Nothing outside the range below should be printed. Output exactly the lines from the line with "shear modulus 24.71" to the line with "shear modulus 24.93", both included.

= Beginning of Section =

Calculated properties

crystal	symmetry	functional	remark	result	experiment
Cs2OsO2F4	C2/m	SevenNet-0 (machine-learned potential)	-	Voigt–Reuss–Hill shear modulus 6.23 GPa; Young's modulus (Voigt–Reuss–Hill average) 16.72 GPa; isotropic Poisson ratio (VRH) 0.341; longitudinal sound velocity v_l (polycrystalline) 2.221 km s⁻¹; shear sound speed (polycrystalline) 1.090 km s⁻¹; θ_D from the mean sound velocity 134.6 K	-
ZrGe5N8	I-4	PET-MAD-S 1.6 (machine-learned potential)	doubtful: the cell is unstable against strain in DFT	Voigt–Reuss–Hill shear modulus 48.75 GPa; Young's modulus (Voigt–Reuss–Hill average) 134.1 GPa; isotropic Poisson ratio (VRH) 0.376	-
ordered Hf0.75Ti0.25O2	Immm	PBE0	-	Voigt–Reuss–Hill shear modulus 111.0 GPa; Young's modulus (Voigt–Reuss–Hill average) 286.7 GPa; mixing enthalpy with respect to P42/mnm TiO2 and P42/mnm HfO2 22.27 meV/atom; isotropic Poisson ratio (VRH) 0.291; longitudinal sound velocity v_l (polycrystalline) 6.778 km s⁻¹; shear sound speed (polycrystalline) 3.679 km s⁻¹	-
RaSr3S4	Cmmm	PET-MAD-S 1.6 (machine-learned potential)	-	Voigt–Reuss–Hill shear modulus 31.70 GPa; Young's modulus (Voigt–Reuss–Hill average) 79.41 GPa; isotropic Poisson ratio (VRH) 0.252	-
MgNb2C	Cm	HSE06 hybrid DFT	-	Voigt–Reuss–Hill shear modulus 74.45 GPa; Young's modulus (Voigt–Reuss–Hill average) 189.2 GPa; isotropic Poisson ratio (VRH) 0.271; longitudinal sound velocity v_l (polycrystalline) 6.372 km s⁻¹; shear sound speed (polycrystalline) 3.572 km s⁻¹; θ_D from the mean sound velocity 471.6 K	-
ordered In2.5Ga0.5AlNP3	Cm	PET-OMAD-S (machine-learned potential)	-	Voigt–Reuss–Hill shear modulus 36.62 GPa; Young's modulus (Voigt–Reuss–Hill average) 95.44 GPa; max. Γ phonon freq. (computed cell) 561.1 cm^-1; mixing enthalpy with respect to R3m Ga3AlNP3 and R3m In3AlNP3 -22.57 meV/atom; isotropic Poisson ratio (VRH) 0.303; empirical-model Hv 5.530 GPa	-
Sr4Ir2CdIn3	Cm	MACE-MPA-0 (machine-learned potential)	-	Voigt–Reuss–Hill shear modulus 15.04 GPa; Young's modulus (Voigt–Reuss–Hill average) 39.63 GPa; max. Γ phonon freq. (computed cell) 142.4 cm^-1; mixing enthalpy with respect to C2/m Sr2IrCd2 and C2/m Sr2IrIn2 9.914 meV/atom; isotropic Poisson ratio (VRH) 0.318; longitudinal sound velocity v_l (polycrystalline) 2.891 km s⁻¹	-
ordered Zn0.5Cd0.5S0.25Se0.25Te0.5	Amm2	SevenNet-l3i5 (machine-learned potential)	-	Voigt–Reuss–Hill shear modulus 16.70 GPa; Young's modulus (Voigt–Reuss–Hill average) 44.75 GPa; max. Γ phonon freq. (computed cell) 240.2 cm^-1; mixing enthalpy with respect to Amm2 Cd4SSeTe2 and Amm2 Zn4SSeTe2 11.54 meV/atom; isotropic Poisson ratio (VRH) 0.339; longitudinal sound velocity v_l (polycrystalline) 3.623 km s⁻¹	-
stishovite (SiO2)	P42/mnm	MACE-MPA-0 (machine-learned potential)	-	Voigt–Reuss–Hill shear modulus 202.3 GPa; Young's modulus (Voigt–Reuss–Hill average) 489.5 GPa; elastic stiffness constant C11 410.3 GPa; elastic stiffness constant C12 165.8 GPa; elastic stiffness constant C13 193.1 GPa; elastic stiffness constant C33 682.5 GPa	shear modulus = 220 GPa (stishovite), Young's modulus = 531 GPa (ultrasonic sound velocities), C11 = 453 GPa (stishovite (rutile structure), 298 K), C12 = 211 GPa (stishovite (rutile structure), 298 K), C13 = 203 GPa (stishovite (rutile structure), 298 K), C33 = 762 GPa (single crystal, Brillouin scattering)
ordered In0.5Al0.5P0.5As0.5	P2221	r2SCAN meta-GGA	-	Voigt–Reuss–Hill shear modulus 38.91 GPa; Young's modulus (Voigt–Reuss–Hill average) 99.08 GPa; isotropic Poisson ratio (VRH) 0.273; empirical-model Hv 5.876 GPa; longitudinal sound velocity v_l (polycrystalline) 5.412 km s⁻¹; shear sound speed (polycrystalline) 3.023 km s⁻¹	-
SbTeSe	C2/m	PET-OMAD-S (machine-learned potential)	-	Voigt–Reuss–Hill shear modulus 12.77 GPa; Young's modulus (Voigt–Reuss–Hill average) 33.50 GPa; isotropic Poisson ratio (VRH) 0.312; longitudinal sound velocity v_l (polycrystalline) 2.698 km s⁻¹; shear sound speed (polycrystalline) 1.410 km s⁻¹; θ_D from the mean sound velocity 154.1 K	-
AlGa4NP4	Cm	PET-MAD-S 1.6 (machine-learned potential)	-	Voigt–Reuss–Hill shear modulus 57.89 GPa; Young's modulus (Voigt–Reuss–Hill average) 143.2 GPa; max. Γ phonon freq. (computed cell) 637.4 cm^-1; mixing enthalpy with respect to Imm2 Ga5NP4 and Imm2 Al5NP4 -12.57 meV/atom; isotropic Poisson ratio (VRH) 0.237; empirical-model Hv 8.741 GPa	-
Hf3WC4	C2/m	PET-OMAD-S (machine-learned potential)	-	Voigt–Reuss–Hill shear modulus 170.1 GPa; Young's modulus (Voigt–Reuss–Hill average) 418.8 GPa; isotropic Poisson ratio (VRH) 0.231; longitudinal sound velocity v_l (polycrystalline) 5.952 km s⁻¹; shear sound speed (polycrystalline) 3.519 km s⁻¹; θ_D from the mean sound velocity 512.7 K	-
Cs2AgAs	Cmcm	HSE06 hybrid DFT	-	Voigt–Reuss–Hill shear modulus 6.18 GPa; isotropic Poisson ratio (VRH) 0.290; longitudinal sound velocity v_l (polycrystalline) 2.058 km s⁻¹; shear sound speed (polycrystalline) 1.119 km s⁻¹; θ_D from the mean sound velocity 110.8 K	-
perovskite gadolinium scandate	-	SevenNet-l3i5+D3(BJ) (machine-learned potential)	-	Voigt–Reuss–Hill shear modulus 75.36 GPa; Young's modulus (Voigt–Reuss–Hill average) 196.1 GPa; isotropic Poisson ratio (VRH) 0.301; longitudinal sound velocity v_l (polycrystalline) 6.314 km s⁻¹; shear sound speed (polycrystalline) 3.369 km s⁻¹; θ_D from the mean sound velocity 482.6 K	longitudinal speed of sound = 6.57 km/s (averaged as for a polycrystal, from the elastic constants), transverse speed of sound = 3.55 km/s (averaged as for a polycrystal, from the elastic constants)
AgSeF5	Cc	PET-MAD-S 1.6 (machine-learned potential)	doubtful: it relaxed to a cell whose proportions differ from the given one's by over 8%	Voigt–Reuss–Hill shear modulus 8.71 GPa; Young's modulus (Voigt–Reuss–Hill average) 23.46 GPa; isotropic Poisson ratio (VRH) 0.346	-
Sr3Cu2In4	C2/m	PET-MAD-S 1.6 (machine-learned potential)	-	Voigt–Reuss–Hill shear modulus 24.06 GPa; Young's modulus (Voigt–Reuss–Hill average) 59.85 GPa; isotropic Poisson ratio (VRH) 0.244; longitudinal sound velocity v_l (polycrystalline) 3.507 km s⁻¹; shear sound speed (polycrystalline) 2.041 km s⁻¹; θ_D from the mean sound velocity 224.3 K	-
ScTiNi2	P4/mmm	MACE-MPA-0 (machine-learned potential)	-	Voigt–Reuss–Hill shear modulus 36.66 GPa; Young's modulus (Voigt–Reuss–Hill average) 99.50 GPa; elastic stiffness constant C11 175.9 GPa; elastic stiffness constant C12 102.4 GPa; elastic stiffness constant C13 89.80 GPa; elastic stiffness constant C33 139.4 GPa	-
CsGaBiH	P3m1	MACE-MPA-0 (machine-learned potential)	-	Voigt–Reuss–Hill shear modulus 11.65 GPa; Young's modulus (Voigt–Reuss–Hill average) 30.02 GPa; elastic stiffness constant C11 46.67 GPa; elastic stiffness constant C12 18.19 GPa; elastic stiffness constant C13 15.61 GPa; elastic stiffness constant C33 28.39 GPa	-
TiTaNb3	C2/m	MACE-MPA-0 (machine-learned potential)	-	Voigt–Reuss–Hill shear modulus 24.71 GPa; Young's modulus (Voigt–Reuss–Hill average) 70.31 GPa; isotropic Poisson ratio (VRH) 0.423; longitudinal sound velocity v_l (polycrystalline) 4.451 km s⁻¹; shear sound speed (polycrystalline) 1.627 km s⁻¹; θ_D from the mean sound velocity 209.6 K	-
Y2S2Te	Immm	r2SCAN meta-GGA	-	Voigt–Reuss–Hill shear modulus 24.93 GPa; Young's modulus (Voigt–Reuss–Hill average) 64.31 GPa; isotropic Poisson ratio (VRH) 0.290; longitudinal sound velocity v_l (polycrystalline) 4.559 km s⁻¹; shear sound speed (polycrystalline) 2.479 km s⁻¹; θ_D from the mean sound velocity 264.2 K	-
TaIrGe	Pnma	PET-OMat-S (machine-learned potential)	-	Voigt–Reuss–Hill shear modulus 73.97 GPa; Young's modulus (Voigt–Reuss–Hill average) 200.3 GPa; max. Γ phonon freq. (computed cell) 280.1 cm^-1; isotropic Poisson ratio (VRH) 0.354; longitudinal sound velocity v_l (polycrystalline) 4.574 km s⁻¹; shear sound speed (polycrystalline) 2.175 km s⁻¹	-
ordered Hf0.75Zr0.25Re2	P3m1	PET-MAD-S 1.6 (machine-learned potential)	-	Voigt–Reuss–Hill shear modulus 50.90 GPa; Young's modulus (Voigt–Reuss–Hill average) 138.8 GPa; max. Γ phonon freq. (computed cell) 227.8 cm^-1; mixing enthalpy with respect to P63/mmc HfRe2 and P63/mmc ZrRe2 1.390 meV/atom; isotropic Poisson ratio (VRH) 0.363; longitudinal sound velocity v_l (polycrystalline) 3.724 km s⁻¹	-
Sr6TeS4Se	C2/m	MACE-MPA-0 (machine-learned potential)	-	Voigt–Reuss–Hill shear modulus 27.94 GPa; Young's modulus (Voigt–Reuss–Hill average) 68.53 GPa; max. Γ phonon freq. (computed cell) 200.8 cm^-1; mixing enthalpy with respect to C2/m Sr6S5Se and C2/m Sr6Te5Se 26.28 meV/atom; isotropic Poisson ratio (VRH) 0.226; longitudinal sound velocity v_l (polycrystalline) 4.467 km s⁻¹	-
CsPdO6I	P312	DFT (PBEsol)	-	Voigt–Reuss–Hill shear modulus 23.08 GPa; Young's modulus (Voigt–Reuss–Hill average) 60.48 GPa; elastic stiffness constant C11 140.0 GPa; elastic stiffness constant C12 66.77 GPa; elastic stiffness constant C13 19.42 GPa	-
ordered In0.1Ga0.7Al0.2As0.2Sb0.8	Pm	PET-OMat-S+D3(BJ) (machine-learned potential)	-	Voigt–Reuss–Hill shear modulus 27.60 GPa; Young's modulus (Voigt–Reuss–Hill average) 70.14 GPa; max. Γ phonon freq. (computed cell) 357.4 cm^-1; mixing enthalpy with respect to R3m In4AlAsSb4 and R3m Ga4AlAsSb4 8.660 meV/atom; isotropic Poisson ratio (VRH) 0.271; empirical-model Hv 4.167 GPa	-
ordered Sc0.4In0.4Ga0.2N	Immm	DFT (PBEsol)	-	Voigt–Reuss–Hill shear modulus 116.4 GPa; Young's modulus (Voigt–Reuss–Hill average) 291.7 GPa; isotropic Poisson ratio (VRH) 0.253; longitudinal sound velocity v_l (polycrystalline) 7.260 km s⁻¹; shear sound speed (polycrystalline) 4.177 km s⁻¹	-
Y3IrO7	C2221	SevenNet-l3i5 (machine-learned potential)	not the ground state	Voigt–Reuss–Hill shear modulus 61.28 GPa; Young's modulus (Voigt–Reuss–Hill average) 160.6 GPa; isotropic Poisson ratio (VRH) 0.310; longitudinal sound velocity v_l (polycrystalline) 5.875 km s⁻¹; shear sound speed (polycrystalline) 3.084 km s⁻¹; θ_D from the mean sound velocity 432.6 K	-
Ag2In4AsPTe4	C222	DFT (PBEsol)	doubtful: it relaxed to a cell whose proportions differ from the given one's by over 8%	Voigt–Reuss–Hill shear modulus 17.35 GPa; Young's modulus (Voigt–Reuss–Hill average) 46.59 GPa; max. Γ phonon freq. (computed cell) 288.5 cm^-1; mixing enthalpy with respect to I-4m2 AgIn2AsTe2 and I-4m2 AgIn2PTe2 -0.056 meV/atom; isotropic Poisson ratio (VRH) 0.343; longitudinal sound velocity v_l (polycrystalline) 3.537 km s⁻¹	-
HfNi2Te3	C2/m	PET-OMat-S (machine-learned potential)	-	Voigt–Reuss–Hill shear modulus 21.23 GPa; Young's modulus (Voigt–Reuss–Hill average) 55.34 GPa; isotropic Poisson ratio (VRH) 0.303; longitudinal sound velocity v_l (polycrystalline) 3.053 km s⁻¹; shear sound speed (polycrystalline) 1.623 km s⁻¹; θ_D from the mean sound velocity 189.0 K	-
Ba2AuO2Cl	R-3m	HISS	-	Voigt–Reuss–Hill shear modulus 15.80 GPa; Young's modulus (Voigt–Reuss–Hill average) 42.66 GPa; elastic stiffness constant C11 75.50 GPa; elastic stiffness constant C12 41.19 GPa; elastic stiffness constant C13 31.59 GPa; elastic stiffness constant C33 68.36 GPa	-
Ga5NPAs3	Cm	PET-OMat-S+D3(BJ) (machine-learned potential)	-	Voigt–Reuss–Hill shear modulus 49.51 GPa; Young's modulus (Voigt–Reuss–Hill average) 123.1 GPa; isotropic Poisson ratio (VRH) 0.243; empirical-model Hv 7.476 GPa; longitudinal sound velocity v_l (polycrystalline) 5.276 km s⁻¹; shear sound speed (polycrystalline) 3.073 km s⁻¹	-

= End of Section =

▶ COMPLETED EXERCISE:
TiTaNb3	C2/m	MACE-MPA-0 (machine-learned potential)	-	Voigt–Reuss–Hill shear modulus 24.71 GPa; Young's modulus (Voigt–Reuss–Hill average) 70.31 GPa; isotropic Poisson ratio (VRH) 0.423; longitudinal sound velocity v_l (polycrystalline) 4.451 km s⁻¹; shear sound speed (polycrystalline) 1.627 km s⁻¹; θ_D from the mean sound velocity 209.6 K	-
Y2S2Te	Immm	r2SCAN meta-GGA	-	Voigt–Reuss–Hill shear modulus 24.93 GPa; Young's modulus (Voigt–Reuss–Hill average) 64.31 GPa; isotropic Poisson ratio (VRH) 0.290; longitudinal sound velocity v_l (polycrystalline) 4.559 km s⁻¹; shear sound speed (polycrystalline) 2.479 km s⁻¹; θ_D from the mean sound velocity 264.2 K	-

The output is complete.